Although the present invention has been described in conjunction with preferred embodiments, it is to be understood that modifications and variations may be resorted to without departing from the spirit and scope of the invention, as those skilled in the art will readily understand. Such modifications and variations are considered to be within the purview and scope of the invention and appended claims.

Claims

I claim:

1. In the process of decorating plating plastics wherein the plastic is first caused to become electrically conductive at least on the surface and thereafter metal is electrodeposited thereupon, the improvement comprising initially electrodepositing on the electrically conductive plastic surface nickel having a tensile strength less than about 105,000 pounds per square inch, as measured in deposits at least about 1 mil thick, subsequently electrodepositing prior to a non-continuous outer layer of chromium a layer of sulfur-containing nickel having the capability of levelling the surface to a surface roughness of less than about 4 microinches, the sulfur content of said sulfur containing nickel being about 800 to about 1,800 parts per million and the ratio of thickness of said first mentioned nickel deposit to said second mentioned nickel deposit being at least about 2 whereby is produced a decorative plated plastic having good resistance to the deleterious effects of thermal cycling.

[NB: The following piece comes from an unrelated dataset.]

1.248, "Kr–C": 1.177, "Molière": 1.236}, "formulas'_errors_in_%_of_r²SCAN's_distance": {"ZBL": 0.5, "Kr–C": -5.2, "Molière": -0.5}, "of_the_methods_but_Hartree–Fock": {"spread_in_%_of_r²SCAN's_distance": 0.6, "against_ZBL": "all stop the atoms closer together"}}, {"energy_eV": 300, "distance_Å": {"r²SCAN": 0.995, "LDA": 0.991, "PBE0": 0.995, "ωB97M-V": 0.996, "Hartree–Fock": 1.0, "MP2": 0.995, "CCSD(T)": 0.996, "ZBL": 0.978, "Kr–C": 0.935, "Molière": 1.0}, "formulas'_errors_in_%_of_r²SCAN's_distance": {"ZBL": -1.7, "Kr–C": -6.0, "Molière": 0.5}, "of_the_methods_but_Hartree–Fock": {"spread_in_%_of_r²SCAN's_distance": 0.5, "against_ZBL": "all stop the atoms farther apart"}}, {"energy_eV": 1000, "distance_Å": {"r²SCAN": 0.731, "LDA": 0.729, "PBE0": 0.731, "ωB97M-V": 0.731, "Hartree–Fock": 0.733, "ZBL": 0.721, "Kr–C": 0.694, "Molière": 0.754}, "formulas'_errors_in_%_of_r²SCAN's_distance": {"ZBL": -1.3, "Kr–C": -5.0, "Molière": 3.2}, "of_the_methods_but_Hartree–Fock": {"spread_in_%_of_r²SCAN's_distance": 0.3, "against_ZBL": "all stop the atoms farther apart"}}, {"energy_eV": 3000, "distance_Å": {"r²SCAN": 0.527, "LDA": 0.526, "PBE0": 0.527, "ωB97M-V": 0.527, "Hartree–Fock": 0.528, "ZBL": 0.522, "Kr–C": 0.505, "Molière": 0.548}, "formulas'_errors_in_%_of_r²SCAN's_distance": {"ZBL": -0.9, "Kr–C": -4.2, "Molière": 3.9}, "of_the_methods_but_Hartree–Fock": {"spread_in_%_of_r²SCAN's_distance": 0.2, "against_ZBL": "all stop the atoms farther apart"}}]}, "momentum_transfer_cross_section": {"about": "The classical scattering integral of 1 − cos θ over the impact area, at that energy in the centre-of-mass frame, by our own quadrature. A calculated curve counts only where it's positive, so the pair's attraction is left out. The nuclear stopping is the energy that the moving atom loses to one at rest, integrated over the impact area, and so is that area times half its loss in a head-on collision. It's for the elements' mean masses, and leaves out electronic stopping.", "values": [{"energy_eV": 100, "area_Å²": {"r²SCAN": 5.54, "LDA": 5.48, "PBE0": 5.54, "ωB97M-V": 5.55, "Hartree–Fock": 5.61, "MP2": 5.52, "CCSD(T)": 5.54, "ZBL": 5.65, "Kr–C": 4.95, "Molière": 5.39}, "formulas'_errors_in_%_of_r²SCAN's_area": {"ZBL": 2.0, "Kr–C": -10.5, "Molière": -2.6}, "nuclear_stopping": {"Cd on I": {"energy_in_the_laboratory_eV": 189, "eV_Å²": {"r²SCAN": 520.0, "ZBL": 531.0}}, "I on Cd": {"energy_in_the_laboratory_eV": 213, "eV_Å²": {"r²SCAN": 587.0, "ZBL": 599.0}}}}, {"energy_eV": 300, "area_Å²": {"r²SCAN": 3.62, "LDA": 3.59, "PBE0": 3.62, "ωB97M-V": 3.63, "Hartree–Fock": 3.66, "MP2": 3.62, "CCSD(T)": 3.63, "ZBL": 3.53, "Kr–C": 3.21, "Molière": 3.62}, "formulas'_errors_in_%_of_r²SCAN's_area": {"ZBL": -2.4, "Kr–C": -11.4, "Molière": 0.0}, "nuclear_stopping": {"Cd on I": {"energy_in_the_laboratory_eV": 566, "eV_Å²": {"r²SCAN": 1020.0, "ZBL": 996.0}}, "I on Cd": {"energy_in_the_laboratory_eV": 639, "eV_Å²": {"r²SCAN": 1150.0, "ZBL": 1120.0}}}}, {"energy_eV": 1000, "area_Å²": {"r²SCAN": 2.06, "LDA": 2.05, "PBE0": 2.06, "ωB97M-V": 2.07, "Hartree–Fock": 2.08, "ZBL": 1.98, "Kr–C": 1.83, "Molière": 2.15}, "formulas'_errors_in_%_of_r²SCAN's_area": {"ZBL": -3.9, "Kr–C": -11.2, "Molière": 3.9}, "nuclear_stopping": {"Cd on I": {"energy_in_the_laboratory_eV": 1886, "eV_Å²": {"r²SCAN": 1940.0, "ZBL": 1860.0}}, "I on Cd": {"energy_in_the_laboratory_eV": 2129, "eV_Å²": {"r²SCAN": 2190.0, "ZBL": 2100.0}}}}, {"energy_eV": 3000, "area_Å²": {"r²SCAN": 1.11, "LDA": 1.11, "PBE0": 1.11, "ωB97M-V": 1.11, "Hartree–Fock": 1.12, "ZBL": 1.08, "Kr–C": 1.01, "Molière": 1.2}, "formulas'_errors_in_%_of_r²SCAN's_area": {"ZBL": -2.7, "Kr–C": -9.3, "Molière": 7.6}, "nuclear_stopping": {"Cd on I": {"energy_in_the_laboratory_eV": 5657, "eV_Å²": {"r²SCAN": 3130.0, "ZBL": 3050.0}}, "I on Cd": {"energy_in_the_laboratory_eV": 6387, "eV_Å²": {"r²SCAN": 3540.0, "ZBL": 3440.0}}}}]}, "electronic_states": {"about": "In r²SCAN. The screening is the energy as a share of the bare nuclei's repulsion. The spin is the excess of electrons with one spin over those with the other, or 2S. Where S² is well over S(S + 1), the determinant mixes several spin states, and its spin needn't be the true ground state's. Other methods' spins are given where their lowest configuration's differs. A dipole is positive if the second atom's end is. The next configuration's energy is over the lowest's, and is given only where one that was run lies within 1 eV, other than by the coupling of its spins alone.", "values": [{"distance_Å": 0.35, "screening": 0.0894, "electrons": "37 σ, 40 π, 20 δ, 4 φ", "spin": 1, "S²": 0.76, "highest_filled_level_eV": -6.08, "dipole_D": -1.07, "starts_tried": 5}, {"distance_Å": 0.4, "screening": 0.0712, "electrons": "37 σ, 40 π, 20 δ, 4 φ", "spin": 1, "S²": 0.76, "highest_filled_level_eV": -6.14, "dipole_D": -1.23, "starts_tried": 7}, {"distance_Å": 0.45, "screening": 0.0581, "electrons": "37 σ, 40 π, 20 δ, 4 φ", "spin": 1, "S²": 0.75, "highest_filled_level_eV": -5.6, "dipole_D": -1.03, "starts_tried": 9}, {"distance_Å": 0.5, "screening": 0.048, "electrons": "37 σ, 40 π, 20 δ, 4 φ", "spin": 1, "S²": 0.75, "highest_filled_level_eV": -4.23, "dipole_D": -0.4, "starts_tried": 18}, {"distance_Å": 0.6, "screening": 0.0327, "electrons": "38 σ, 42 π, 20 δ, 1 φ", "spin": 3, "S²": 3.76, "highest_filled_level_eV": -4.54, "dipole_D": -2.41, "spin_in_other_methods": {"Hartree–Fock": 7}, "next_configuration_eV": 0.98, "starts_tried": 28}, {"distance_Å": 0.7, "screening": 0.0222, "electrons": "39 σ, 44 π, 18 δ", "spin": 3, "S²": 3.76, "highest_filled_level_eV": -3.18, "dipole_D": 1.58, "next_configuration_eV": 0.15, "starts_tried": 26}, {"distance_Å": 0.8, "screening": 0.0158, "electrons": "39 σ, 45 π, 17 δ", "spin": 3, "S²": 3.76, "highest_filled_level_eV": -2.51, "dipole_D": -0.1, "spin_in_other_methods": {"LDA": 1}, "next_configuration_eV": 0.02, "starts_tried": 23}, {"distance_Å": 0.9, "screening": 0.0113, "electrons": "41 σ, 44 π, 16 δ", "spin": 1, "S²": 0.76, "highest_filled_level_eV": -2.09, "dipole_D": 0.36, "next_configuration_eV": 0.86, "starts_tried": 14}, {"distance_Å": 1.0, "screening": 0.008, "electrons": "41 σ, 44 π, 16 δ", "spin": 1, "S²": 0.75, "highest_filled_level_eV": -2.33, "dipole_D": 0.97, "starts_tried": 10}, {"distance_Å": 1.1, "screening": 0.0056, "electrons": "41 σ, 44 π, 16 δ", "spin": 1, "S²": 0.75, "highest_filled_level_eV": -2.74, "dipole_D": 1.35, "starts_tried": 6}, {"distance_Å": 1.2, "screening": 0.00393, "electrons": "41 σ, 44 π, 16 δ", "spin": 1, "S²": 0.75, "highest_filled_level_eV": -3.14, "dipole_D": 1.24, "starts_tried": 6}, {"distance_Å": 1.3, "screening": 0.00277, "electrons": "41 σ, 44 π, 16 δ", "spin": 1, "S²": 0.75, "highest_filled_level_eV": -3.49, "dipole_D": 1.01, "starts_tried": 6}, {"distance_Å": 1.4, "screening": 0.00196, "electrons": "41 σ, 44 π, 16 δ", "spin": 1, "S²": 0.75, "highest_filled_level_eV": -3.77, "dipole_D": 0.78, "starts_tried": 6}, {"distance_Å": 1.5, "screening": 0.00139, "electrons": "41 σ, 44 π, 16 δ", "spin": 1, "S²": 0.75, "highest_filled_level_eV": -4.0, "dipole_D": 0.59, "starts_tried": 6}, {"distance_Å": 1.6, "screening": 0.000976, "electrons": "41 σ, 44 π, 16 δ", "spin": 1, "S²": 0.75, "highest_filled_level_eV": -4.19, "dipole_D": 0.43, "starts_tried": 6}, {"distance_Å": 1.8, "screening": 0.000449, "electrons": "41 σ, 44 π, 16 δ", "spin": 1, "S²": 0.75, "highest_filled_level_eV": -4.51, "dipole_D": 0.08, "starts_tried": 6}, {"distance_Å": 2.0, "screening": 0.000161, "electrons": "41 σ, 44 π, 16 δ", "spin": 1, "S²": 0.75, "highest_filled_level_eV": -4.8, "dipole_D": -0.38, "starts_tried": 6}, {"distance_Å": 2.2, "screening": 6.91e-06, "electrons": "41 σ, 44 π, 16 δ", "spin": 1, "S²": 0.75, "highest_filled_level_eV": -5.08, "dipole_D": -1.0, "starts_tried": 7}, {"distance_Å": 2.4, "screening": -7.02e-05, "electrons": "41 σ, 44 π, 16 δ", "spin": 1, "S²": 0.75, "highest_filled_level_eV": -5.36, "dipole_D": -1.74, "starts_tried": 7}, {"distance_Å": 2.6, "screening": -0.000103, "electrons": "41 σ, 44 π, 16 δ", "spin": 1, "S²": 0.76, "highest_filled_level_eV": -5.63, "dipole_D": -2.54, "starts_tried": 6}]}, "convergence_with_the_basis": [{"distance_Å": 0.5, "r²SCAN_eV": {"double_zeta": 3558.6, "triple_zeta": 3515.9, "quadruple_zeta": 3490.6}, "triple_over_quadruple_in_%": 0.7}, {"distance_Å": 1.0, "r²SCAN_eV": {"double_zeta": 297.3, "triple_zeta": 293.0, "quadruple_zeta": 292.1}, "triple_over_quadruple_in_%": 0.3}, {"distance_Å": 1.5, "r²SCAN_eV": {"double_zeta": 34.56, "triple_zeta": 33.94, "quadruple_zeta": 33.76}, "triple_over_quadruple_in_%": 0.5}, {"distance_Å": 2.0, "r²SCAN_eV": {"double_zeta": 3.052, "triple_zeta": 2.951, "quadruple_zeta": 2.916}, "triple_over_quadruple_in_%": 1.2}], "against_VASP": {"about": "How close VASP's PAW files can come. These are other runs than those above: r²SCAN without spin and with Fermi smearing of 0.3 eV, for the pair and its atoms, so that both codes treat spin and occupations alike. The values are free energies. VASP had its PBE-made files, a cubic box of 11 Å and the stated cutoff. Its error is against PySCF with all electrons, and includes those of its frozen cores, its overlapping spheres, its cutoff and its box, and that of PySCF's basis. The box's reached 3.5% in tests with Cs, at 3 eV. VASP's error is given as a percentage only where the all-electron repulsion is over 3 eV. A null is a run that didn't converge or finish, as VASP's may not where its spheres overlap far.", "values": [{"distance_Å": 1.1, "all_electrons_eV": 186.8, "VASP_eV": {"Cd and I at 400 eV": 88.64, "Cd_sv_GW and I_sv_GW at 900 eV": 184.0}, "error_in_%": {"Cd and I at 400 eV": -52.5, "Cd_sv_GW and I_sv_GW at 900 eV": -1.5}}, {"distance_Å": 1.2, "all_electrons_eV": 120.3, "VASP_eV": {"Cd and I at 400 eV": 68.26, "Cd_sv_GW and I_sv_GW at 900 eV": 120.7}, "error_in_%": {"Cd and I at 400 eV": -43.2, "Cd_sv_GW and I_sv_GW at 900 eV": 0.4}}, {"distance_Å": 1.3, "all_electrons_eV": 78.45, "VASP_eV": {"Cd and I at 400 eV": 52.79, "Cd_sv_GW and I_sv_GW at 900 eV": 80.08}, "error_in_%": {"Cd and I at 400 eV": -32.7, "Cd_sv_GW and I_sv_GW at 900 eV": 2.1}}, {"distance_Å": 1.4, "all_electrons_eV": 51.74, "VASP_eV": {"Cd and I at 400 eV": 40.12, "Cd_sv_GW and I_sv_GW at 900 eV": 52.9}, "error_in_%": {"Cd and I at 400 eV": -22.5, "Cd_sv_GW and I_sv_GW at 900 eV": 2.2}}, {"distance_Å": 1.5, "all_electrons_eV": 34.33, "VASP_eV": {"Cd and I at 400 eV": 29.57, "Cd_sv_GW and I_sv_GW at 900 eV": 34.8}, "error_in_%": {"Cd and I at 400 eV": -13.9, "Cd_sv_GW and I_sv_GW at 900 eV": 1.4}}, {"distance_Å": 1.6, "all_electrons_eV": 22.75, "VASP_eV": {"Cd and I at 400 eV": 21.04, "Cd_sv_GW and I_sv_GW at 900 eV": 22.84}, "error_in_%": {"Cd and I at 400 eV": -7.5, "Cd_sv_GW and I_sv_GW at 900 eV": 0.4}}, {"distance_Å": 1.8, "all_electrons_eV": 9.565, "VASP_eV": {"Cd and I at 400 eV": 9.47, "Cd_sv_GW and I_sv_GW at 900 eV": 9.508}, "error_in_%": {"Cd and I at 400 eV": -1.0, "Cd_sv_GW and I_sv_GW at 900 eV": -0.6}}, {"distance_Å": 2.0, "all_electrons_eV": 3.378, "VASP_eV": {"Cd and I at 400 eV": 3.4, "Cd_sv_GW and I_sv_GW at 900 eV": 3.337}, "error_in_%": {"Cd and I at 400 eV": 0.6, "Cd_sv_GW and I_sv_GW at 900 eV": -1.2}}, {"distance_Å": 2.2, "all_electrons_eV": 0.525, "VASP_eV": {"Cd and I at 400 eV": 0.544, "Cd_sv_GW and I_sv_GW at 900 eV": 0.506}}, {"distance_Å": 2.4, "all_electrons_eV": -0.688, "VASP_eV": {"Cd and I at 400 eV": -0.671, "Cd_sv_GW and I_sv_GW at 900 eV": -0.693}}]}, "notes_on_the_results": {"doubts": ["At 0.9 Å a coupled-cluster amplitude is over 0.25, so one determinant describes the pair poorly, and MP2 and CCSD(T) are less sure there."]}, "run_times": ["a free atom's levels in PySCF, in r²SCAN and then Hartree–Fock, to choose its frozen core, 2 runs (1 atoms): 3 to 10 s each on 16 vCPUs (AMD EPYC).", "all-electron runs of a free atom in PySCF: a search of its configurations in r²SCAN, and then LDA, PBE0, ωB97M-V, Hartree–Fock, MP2 and CCSD(T), 2 runs (1 atoms): 17 to 57 s each on 16 vCPUs (AMD EPYC).", "all-electron runs of the pair at each distance in PySCF: a search of its configurations in r²SCAN, and then LDA, PBE0, ωB97M-V, Hartree–Fock, MP2 and CCSD(T) (2 atoms): 4,122 s on 32 vCPUs (AMD EPYC).", "a search of the pair's configurations, in all-electron Hartree–Fock in PySCF (2 atoms): 350 s on 32 vCPUs (AMD EPYC).", "all-electron r²SCAN single points without spin in PySCF, of the pair and its atoms (2 atoms): 162 s on 16 vCPUs (AMD EPYC)."]}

2. A process as in claim 1 wherein the electrodeposits except for the non-continuous chromium outer layer are nickel electrodeposits whereby is produced a decorative plated plastic having good resistance both to corrosion and to the deleterious effects of thermal cycling.

3. A process as in claim 1 wherein the plastic is an ABS plastic.

4. A process as in claim 1 wherein the first mentioned nickel layer has a tensile strength of about 88,000 to about 105,000 psi.

5. A process as in claim 1 wherein the initial nickel electrodeposit is deposited from a Watts bath.

6. A process as in claim 2 wherein the total thickness of the electrodeposited nickel layers is 0.9 to about 1.6 mils.

7. A process as in claim 1 wherein an electrodeposit of bright acid copper is interposed between the two nickel layers.

8. A process as in claim 1 wherein a thin nickel layer containing small inert particles is deposited immediately prior to the chromium layer to produce microdiscontinuities in the chromium layer.

9. A plated plastic having adjacent to the plastic a layer of nickel having a tensile strength, as measured on sample greater than 1 mil thick, less than about 105,000 pounds per square inch, having an outer layer of non-continuous decorative chromium and having a layer of super levelling nickel containing about 800 to about 1800 parts per million of sulfur lying between the outer chromium layer and the first mentioned layer of nickel, the total thickness of said nickel layers being about 0.9 to about 1.6 mils and the ratio of the thickness of said first mentioned nickel layer to the thickness of said second mentioned nickel layer being at least about 2.

10. A plated plastic as in claim 9 wherein the plastic is ABS plastic.